**Problem requirements**
When you reach the line that contains "Li -5.914 -3.237 6.324" in the data below, start reproducing lines exactly, and stop after the line that contains "Se 3.718 -5.45 8.845".

Collected data:
......
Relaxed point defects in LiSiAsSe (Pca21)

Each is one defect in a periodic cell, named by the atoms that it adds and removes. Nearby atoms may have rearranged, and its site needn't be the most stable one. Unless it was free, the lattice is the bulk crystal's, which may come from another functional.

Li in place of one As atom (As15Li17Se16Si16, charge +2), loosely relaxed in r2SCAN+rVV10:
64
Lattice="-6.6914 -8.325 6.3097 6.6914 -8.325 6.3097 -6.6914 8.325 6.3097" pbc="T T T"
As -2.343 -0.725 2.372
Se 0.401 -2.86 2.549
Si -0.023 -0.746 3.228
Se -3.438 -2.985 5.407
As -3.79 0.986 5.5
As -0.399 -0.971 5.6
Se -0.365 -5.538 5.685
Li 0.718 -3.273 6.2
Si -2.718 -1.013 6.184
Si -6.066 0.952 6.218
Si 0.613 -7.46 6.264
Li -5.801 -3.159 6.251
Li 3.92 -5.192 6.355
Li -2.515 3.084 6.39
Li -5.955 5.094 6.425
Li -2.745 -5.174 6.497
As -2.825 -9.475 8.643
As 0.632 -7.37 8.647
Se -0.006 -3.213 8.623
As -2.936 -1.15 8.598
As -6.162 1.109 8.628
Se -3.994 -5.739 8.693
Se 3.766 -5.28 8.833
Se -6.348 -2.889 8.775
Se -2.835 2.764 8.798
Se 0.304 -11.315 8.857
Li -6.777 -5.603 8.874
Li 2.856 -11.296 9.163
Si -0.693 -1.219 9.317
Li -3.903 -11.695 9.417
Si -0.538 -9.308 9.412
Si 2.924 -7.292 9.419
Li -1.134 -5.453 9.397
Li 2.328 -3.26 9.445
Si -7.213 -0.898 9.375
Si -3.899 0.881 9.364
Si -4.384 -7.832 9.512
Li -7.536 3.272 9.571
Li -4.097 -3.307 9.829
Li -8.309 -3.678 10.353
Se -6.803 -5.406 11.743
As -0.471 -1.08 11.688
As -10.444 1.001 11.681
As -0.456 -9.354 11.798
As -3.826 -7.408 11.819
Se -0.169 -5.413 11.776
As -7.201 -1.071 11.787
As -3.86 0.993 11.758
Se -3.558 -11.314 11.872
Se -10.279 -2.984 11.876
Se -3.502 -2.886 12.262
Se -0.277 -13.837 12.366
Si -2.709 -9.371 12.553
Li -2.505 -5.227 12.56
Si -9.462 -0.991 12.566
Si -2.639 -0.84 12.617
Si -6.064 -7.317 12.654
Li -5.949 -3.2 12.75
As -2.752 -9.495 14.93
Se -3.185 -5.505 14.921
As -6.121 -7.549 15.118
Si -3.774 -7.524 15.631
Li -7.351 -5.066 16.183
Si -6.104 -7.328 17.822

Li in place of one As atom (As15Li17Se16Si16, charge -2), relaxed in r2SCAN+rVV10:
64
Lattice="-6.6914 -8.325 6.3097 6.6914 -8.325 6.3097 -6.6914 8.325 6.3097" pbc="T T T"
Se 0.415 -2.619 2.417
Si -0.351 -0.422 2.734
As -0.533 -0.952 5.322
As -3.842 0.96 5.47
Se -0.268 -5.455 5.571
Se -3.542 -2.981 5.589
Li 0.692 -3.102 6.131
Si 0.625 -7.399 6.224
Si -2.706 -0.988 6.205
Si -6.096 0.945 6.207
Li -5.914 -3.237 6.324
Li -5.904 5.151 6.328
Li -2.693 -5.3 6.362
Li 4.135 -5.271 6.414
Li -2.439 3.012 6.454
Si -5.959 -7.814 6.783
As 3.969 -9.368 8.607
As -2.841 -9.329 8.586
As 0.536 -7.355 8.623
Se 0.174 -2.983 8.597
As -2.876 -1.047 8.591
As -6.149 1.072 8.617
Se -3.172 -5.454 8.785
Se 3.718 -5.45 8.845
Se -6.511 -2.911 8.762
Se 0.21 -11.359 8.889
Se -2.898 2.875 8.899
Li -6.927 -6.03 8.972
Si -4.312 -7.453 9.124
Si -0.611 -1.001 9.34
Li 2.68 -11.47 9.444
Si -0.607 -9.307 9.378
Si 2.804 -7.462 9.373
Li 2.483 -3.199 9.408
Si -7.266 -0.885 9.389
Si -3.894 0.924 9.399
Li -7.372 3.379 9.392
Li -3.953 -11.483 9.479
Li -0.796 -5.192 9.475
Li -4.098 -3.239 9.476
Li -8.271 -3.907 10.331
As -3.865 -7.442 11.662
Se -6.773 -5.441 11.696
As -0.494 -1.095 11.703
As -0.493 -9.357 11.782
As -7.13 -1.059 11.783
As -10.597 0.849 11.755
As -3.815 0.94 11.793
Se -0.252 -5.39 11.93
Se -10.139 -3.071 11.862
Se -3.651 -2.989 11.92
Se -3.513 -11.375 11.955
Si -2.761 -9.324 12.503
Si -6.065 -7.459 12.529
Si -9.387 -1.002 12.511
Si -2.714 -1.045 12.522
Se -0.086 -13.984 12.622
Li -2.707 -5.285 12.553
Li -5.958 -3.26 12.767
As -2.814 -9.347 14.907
......
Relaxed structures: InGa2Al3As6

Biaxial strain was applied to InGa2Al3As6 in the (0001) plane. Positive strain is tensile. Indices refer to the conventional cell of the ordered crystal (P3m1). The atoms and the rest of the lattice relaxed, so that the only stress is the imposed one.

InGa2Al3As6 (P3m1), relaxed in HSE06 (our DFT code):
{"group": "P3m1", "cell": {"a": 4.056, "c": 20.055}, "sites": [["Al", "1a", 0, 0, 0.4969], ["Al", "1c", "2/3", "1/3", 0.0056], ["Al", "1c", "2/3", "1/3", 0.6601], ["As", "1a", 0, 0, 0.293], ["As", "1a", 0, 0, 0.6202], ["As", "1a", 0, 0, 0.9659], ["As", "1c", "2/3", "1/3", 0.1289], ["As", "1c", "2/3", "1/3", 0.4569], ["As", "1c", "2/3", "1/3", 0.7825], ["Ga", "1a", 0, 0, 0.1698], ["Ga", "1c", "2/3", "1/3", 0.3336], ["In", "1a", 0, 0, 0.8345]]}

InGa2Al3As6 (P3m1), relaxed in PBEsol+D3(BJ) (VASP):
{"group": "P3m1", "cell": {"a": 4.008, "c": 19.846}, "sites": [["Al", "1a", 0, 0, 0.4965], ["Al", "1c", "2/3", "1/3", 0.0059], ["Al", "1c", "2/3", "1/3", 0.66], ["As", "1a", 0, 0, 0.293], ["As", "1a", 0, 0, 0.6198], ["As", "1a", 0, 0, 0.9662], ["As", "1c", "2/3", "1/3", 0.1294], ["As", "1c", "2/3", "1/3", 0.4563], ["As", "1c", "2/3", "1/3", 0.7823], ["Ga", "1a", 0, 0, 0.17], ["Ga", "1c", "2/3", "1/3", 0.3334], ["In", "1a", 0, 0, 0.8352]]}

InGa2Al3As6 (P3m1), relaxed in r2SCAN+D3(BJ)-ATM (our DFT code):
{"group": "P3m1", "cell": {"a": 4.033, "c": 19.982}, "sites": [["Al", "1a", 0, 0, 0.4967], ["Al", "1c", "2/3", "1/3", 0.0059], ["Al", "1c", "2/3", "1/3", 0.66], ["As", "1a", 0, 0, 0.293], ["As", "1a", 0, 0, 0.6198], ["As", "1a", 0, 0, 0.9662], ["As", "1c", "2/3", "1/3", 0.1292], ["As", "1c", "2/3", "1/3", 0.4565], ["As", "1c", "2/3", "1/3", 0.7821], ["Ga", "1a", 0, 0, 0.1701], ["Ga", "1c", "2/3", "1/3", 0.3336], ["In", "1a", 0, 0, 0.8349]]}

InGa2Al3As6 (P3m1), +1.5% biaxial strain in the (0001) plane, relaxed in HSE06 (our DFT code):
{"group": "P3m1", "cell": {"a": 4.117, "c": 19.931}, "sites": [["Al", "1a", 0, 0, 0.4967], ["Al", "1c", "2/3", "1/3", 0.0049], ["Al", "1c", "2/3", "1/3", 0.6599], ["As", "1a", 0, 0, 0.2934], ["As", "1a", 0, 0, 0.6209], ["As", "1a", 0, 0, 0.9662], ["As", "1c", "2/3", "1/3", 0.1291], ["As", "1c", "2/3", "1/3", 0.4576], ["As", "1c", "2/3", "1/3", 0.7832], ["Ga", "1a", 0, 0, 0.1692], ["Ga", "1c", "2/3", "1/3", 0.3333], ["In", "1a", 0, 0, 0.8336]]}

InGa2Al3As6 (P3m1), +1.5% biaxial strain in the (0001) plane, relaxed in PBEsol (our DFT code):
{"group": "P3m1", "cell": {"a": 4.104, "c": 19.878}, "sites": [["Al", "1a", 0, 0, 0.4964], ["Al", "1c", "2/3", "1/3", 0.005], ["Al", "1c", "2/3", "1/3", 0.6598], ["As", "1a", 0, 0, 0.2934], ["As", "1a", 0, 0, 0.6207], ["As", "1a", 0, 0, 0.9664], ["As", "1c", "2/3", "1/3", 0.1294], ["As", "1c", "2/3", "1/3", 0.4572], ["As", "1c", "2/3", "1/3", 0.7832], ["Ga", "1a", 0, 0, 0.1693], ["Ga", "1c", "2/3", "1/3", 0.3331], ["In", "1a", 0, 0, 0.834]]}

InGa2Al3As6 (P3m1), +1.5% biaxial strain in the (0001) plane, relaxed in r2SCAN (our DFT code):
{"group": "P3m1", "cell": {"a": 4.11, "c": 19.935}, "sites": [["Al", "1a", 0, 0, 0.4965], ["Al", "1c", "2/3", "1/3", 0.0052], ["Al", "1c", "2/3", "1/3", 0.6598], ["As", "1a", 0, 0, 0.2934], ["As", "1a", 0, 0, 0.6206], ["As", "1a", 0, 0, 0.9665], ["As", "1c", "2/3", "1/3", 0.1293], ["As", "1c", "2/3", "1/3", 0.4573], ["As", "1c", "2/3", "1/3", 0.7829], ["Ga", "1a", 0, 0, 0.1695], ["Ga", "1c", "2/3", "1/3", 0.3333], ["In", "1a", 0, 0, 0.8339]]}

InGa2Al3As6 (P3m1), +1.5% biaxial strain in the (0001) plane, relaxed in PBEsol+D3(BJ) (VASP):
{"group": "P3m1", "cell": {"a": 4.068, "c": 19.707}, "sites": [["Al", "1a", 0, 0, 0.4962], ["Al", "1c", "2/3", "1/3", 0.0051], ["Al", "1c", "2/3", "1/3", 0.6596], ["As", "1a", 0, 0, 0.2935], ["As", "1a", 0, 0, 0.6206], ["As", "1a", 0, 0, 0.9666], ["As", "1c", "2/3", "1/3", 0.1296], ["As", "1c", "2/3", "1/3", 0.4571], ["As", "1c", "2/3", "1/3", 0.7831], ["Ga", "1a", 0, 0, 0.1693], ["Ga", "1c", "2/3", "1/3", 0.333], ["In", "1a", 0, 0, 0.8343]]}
......
**Exercise solution**
Li -5.914 -3.237 6.324
Li -5.904 5.151 6.328
Li -2.693 -5.3 6.362
Li 4.135 -5.271 6.414
Li -2.439 3.012 6.454
Si -5.959 -7.814 6.783
As 3.969 -9.368 8.607
As -2.841 -9.329 8.586
As 0.536 -7.355 8.623
Se 0.174 -2.983 8.597
As -2.876 -1.047 8.591
As -6.149 1.072 8.617
Se -3.172 -5.454 8.785
Se 3.718 -5.45 8.845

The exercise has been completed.